A forwarder just up and quit sending logs to my indexer one morning last week. I did not notice until Monday (yesterday) afternoon. I asked the admin there to restart splunkd and when that did not correct the issue, I asked him to send me the logs. I saw several things that don't look good. The first was the second of these two back-to-back forwarder splunkd log entries:
09-15-2014 16:30:31.998 -0700 WARN DeploymentClient - Phonehome thread is now started. 09-15-2014 16:30:31.998 -0700 WARN DeploymentClient - Unable to send handshake
The second was in the part of the forwarder splunkd logs where you normally see the TCP ports being initialized:
09-15-2014 16:30:33.165 -0700 INFO TcpInputConfig - SSL clause not found or servercert not provided - SSL ports will not be available
And then on the indexer I found this in the splunkd.log:
09-15-2014 15:12:40.669 -0700 ERROR TcpInputProc - Error encountered for connection from src=128.200.xxx.xxx:49266.error:140760FC:SSL routines:SSL23_GET_CLIENT_HELLO:unknown protocol 09-15-2014 15:18:17.960 -0700 ERROR TcpInputProc - Error encountered for connection from src=128.200.xxx.xxx:52373.error:1407609C:SSL routines:SSL23_GET_CLIENT_HELLO:http request
Any ideas why this has suddenly started happening?
Good idea, but I just updated the SSL cert on my indexer and all my forwarders last May. They all have the same server cert, so it does not explain this one forwarder. I just got the forwarder release from the admin that runs it:
#cat /opt/splunk/etc/splunk.version VERSION=5.0.3 BUILD=163460 PRODUCT=splunk PLATFORM=SunOS-sparcv9
I also had him to a ' splunk cmd btool outputs list --debug' and all I see in the email he sent me back was lines from /opt/splunk/etc/system/default/outputs.conf and nothing from the deployment app outputs.conf at all. That is very bizarre.

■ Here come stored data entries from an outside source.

S 5.917 6.938 8.469
S 13.877 6.937 8.467
S 9.897 6.95 8.476
S 5.96 11.309 8.452
S 9.897 11.266 8.462
S 13.835 11.309 8.45
S 5.948 15.663 8.455
S 9.897 15.682 8.471
S 13.848 15.664 8.452
S 9.898 20.011 8.47
S 1.975 20.072 8.457
S 5.926 20.055 8.473
S 13.87 20.054 8.471
S 17.823 20.072 8.456
S 0 9.136 10.526
S 3.951 9.155 10.546
S 15.844 9.155 10.543
S 0.001 13.486 10.525
S 3.959 13.473 10.546
S 15.836 13.474 10.542
Cl 0.001 0.44 10.551
S 7.931 0.433 10.577
S 11.867 0.433 10.577
S 3.966 0.511 10.605
S 15.831 0.51 10.6
S 0.001 4.842 10.563
S 3.903 4.757 10.57
S 7.914 4.819 10.582
S 11.883 4.818 10.58
S 15.893 4.757 10.567
S 7.897 9.114 10.579
S 11.898 9.114 10.578
S 7.925 13.492 10.569
S 11.871 13.492 10.567
S 0.002 17.822 10.553
S 3.951 17.841 10.558
S 15.846 17.841 10.554
S 7.903 17.863 10.58
S 11.895 17.863 10.578
Sn 5.982 2.192 11.011
Sn 9.899 2.171 11.009
Sn 13.817 2.192 11.008
Sn 2.193 2.49 10.992
Sn 17.603 2.489 10.987
Sn 9.899 6.543 11.014
Sn 1.954 6.634 10.963
Sn 5.941 6.556 10.993
Sn 13.856 6.556 10.992
Sn 17.842 6.634 10.962
Sn 9.898 10.845 10.992
Sn 1.97 10.917 10.954
Sn 5.921 10.89 10.984
Sn 13.874 10.889 10.982
Sn 17.824 10.918 10.952
Sn 1.977 15.232 10.962
Sn 5.927 15.221 10.986
Sn 9.898 15.226 11
Sn 13.869 15.222 10.982
Sn 17.818 15.233 10.958
Sn 1.988 19.568 10.981
Sn 5.923 19.602 10.997
Sn 9.899 19.582 11.006
Sn 13.874 19.602 10.996
Sn 17.808 19.568 10.98

A slab (ClS49Sn50, net moment 1 μB), relaxed in r2SCAN+rVV10:
100
Lattice="19.7938 0 0 0 21.7673 0 0 0 19" pbc="T T F"
Sn 7.938 -0.001 8.047
Sn 0.003 4.375 8.038
Sn 3.999 4.352 8.02
Sn 15.8 4.359 8.025
Sn -0.001 8.702 7.983
Sn 3.986 8.704 8.004
Sn 7.941 8.692 8.035
Sn 11.865 8.693 8.04
Sn 15.813 8.704 8.011
Sn -0.001 13.037 7.981
Sn 3.995 13.039 7.996
Sn 15.802 13.04 8.001
Sn 7.951 13.051 8.024
Sn 11.859 13.053 8.027
Sn 0 17.374 8.019
Sn 3.988 17.391 8.016
Sn 7.936 17.426 8.039
Sn 11.871 17.429 8.042
Sn 15.811 17.395 8.019
Sn -0.001 21.725 7.999
Sn 3.981 0.046 8.075
Sn 11.866 0.003 8.051
Sn 15.817 0.052 8.08
Sn 7.94 4.364 8.05
Sn 11.862 4.366 8.052
S 1.991 6.973 8.422
S 17.808 6.966 8.428
S 1.987 11.308 8.409
S 5.966 11.298 8.436
S 9.903 11.252 8.45
S 13.837 11.291 8.442
S 17.81 11.306 8.412
S 1.992 15.655 8.421
S 5.951 15.654 8.442
S 13.851 15.653 8.447
S 17.806 15.653 8.423
S 1.969 2.619 8.469
S 5.957 2.611 8.48
S 9.9 2.603 8.49
S 13.842 2.612 8.484
S 17.834 2.619 8.467
S 5.921 6.923 8.461
S 9.9 6.93 8.472
S 13.881 6.917 8.467
S 9.903 15.673 8.459
S 5.928 20.042 8.472
S 9.901 20.001 8.473
S 13.874 20.044 8.477
S 1.974 20.058 8.461
S 17.823 20.058 8.464
S 0.004 9.126 10.518
S 3.956 9.146 10.534
S 15.846 9.143 10.54
S 0.004 13.471 10.513
S 3.963 13.459 10.529
S 15.837 13.46 10.534
Cl 0.003 0.422 10.565
S 7.93 0.416 10.582
S 11.868 0.419 10.585
S 3.966 0.489 10.607
S 15.835 0.501 10.611
S 3.905 4.745 10.572
S 15.897 4.743 10.577
S 0.007 4.832 10.567
S 7.912 4.803 10.583
S 11.883 4.805 10.585
S 7.9 9.102 10.569
S 11.899 9.1 10.574
S 7.929 13.48 10.553
S 11.873 13.48 10.557
S 0.004 17.804 10.552
S 3.953 17.823 10.551
S 7.904 17.846 10.572
S 11.896 17.849 10.575
S 15.848 17.826 10.554
Sn 1.976 10.909 10.942
Sn 17.828 10.905 10.945
Sn 5.978 2.174 11.015
Sn 9.896 2.153 11.016
Sn 13.817 2.176 11.019
Sn 2.197 2.474 10.998
Sn 17.616 2.473 10.995
Sn 5.941 6.549 10.987
Sn 9.895 6.529 11.011
Sn 13.857 6.54 10.992
Sn 1.963 6.626 10.958
Sn 17.848 6.62 10.963
Sn 9.898 10.833 10.981
Sn 5.925 10.884 10.969
Sn 13.875 10.876 10.975
Sn 1.982 15.219 10.951
Sn 5.931 15.209 10.971
Sn 9.899 15.215 10.989
Sn 13.869 15.206 10.976
Sn 17.822 15.217 10.952
Sn 17.813 19.547 10.986
Sn 1.994 19.552 10.982
Sn 5.923 19.585 10.995
Sn 9.897 19.565 11.007
Sn 13.875 19.582 11

A slab (ClS49Sn50, charge +1), relaxed in HSE06:
100
Lattice="19.8228 0 0 0 22.1929 0 0 0 19" pbc="T T F"
Sn 4.001 4.442 8.001
Sn 7.956 4.449 8.019
Sn 11.868 4.448 8.02
Sn 15.823 4.44 8.004
Sn 0 4.491 8.028
Sn -0.001 8.88 8.025
Sn 3.973 8.874 8.028
Sn 7.917 8.858 8.045
Sn 11.908 8.857 8.046
Sn 15.85 8.874 8.03
Sn 0 13.284 8.042
Sn 3.966 13.288 8.047
Sn 15.857 13.288 8.049
Sn 7.934 22.165 8.039
Sn 11.889 22.164 8.041
Sn 19.821 22.155 8.023
Sn 3.974 0.06 8.091
Sn 15.848 0.058 8.092
Sn 7.939 13.279 8.054
Sn 11.883 13.279 8.055
Sn 0 17.705 8.071
Sn 3.964 17.715 8.059
Sn 7.923 17.744 8.064
Sn 11.9 17.743 8.065
Sn 15.858 17.715 8.06
S 1.971 2.725 8.419
S 5.98 2.718 8.421
S 9.912 2.698 8.435
S 13.843 2.716 8.424
S 17.854 2.723 8.422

Well, it turns out that the /opt/splunk/etc/apps/OITOUTPUT9998 went missing for whatever reason, and that contains the server.conf and outputs.conf in the default directory. The splunk forwarder apparently crashed at some point and those files were not there for it to read. The question is, why did it go away? That's a mystery. This is spec'd-out in the global section of the serverclass.conf file, so every forwarder described there should have a copy of it. #mystery
The mystery deepens. There is no evidence of crash files, and no evidence of system crash or reboot. There were no configuration changes made to the deployment application for either of these systems, so nothing to make splunk forwarder restart. Yet it had to have in order to notice the missing server.conf and outputs.conf files which were in /opt/splunk/etc/apps/OITOUTPUT9998/default.
@sowings proposes that the power cut to the Deployment Server and subsequent power restore acted like a "reload deploy-server" command with unanticipated edits to the serverclass.conf (or to the application bundles). It turns out that some twenty forwarders were affected by this, with various parts of their deployed configurations missing. Port 9997 is not defined on any of these forwarders; only 9998. But as that is defined in the deployed application, loss of the outputs.conf caused the forwarder to be unable to establish a connection with the deployment server/indexer. The solution was to delete whatever was left in /opt/splunk/var/run and /opt/splunk/etc/apps and then define the outputs in /opt/splunk/etc/system/local/outputs.conf
As soon as the Splunk forwarder was restarted it contacted the DS and got its bundle and everything was fine.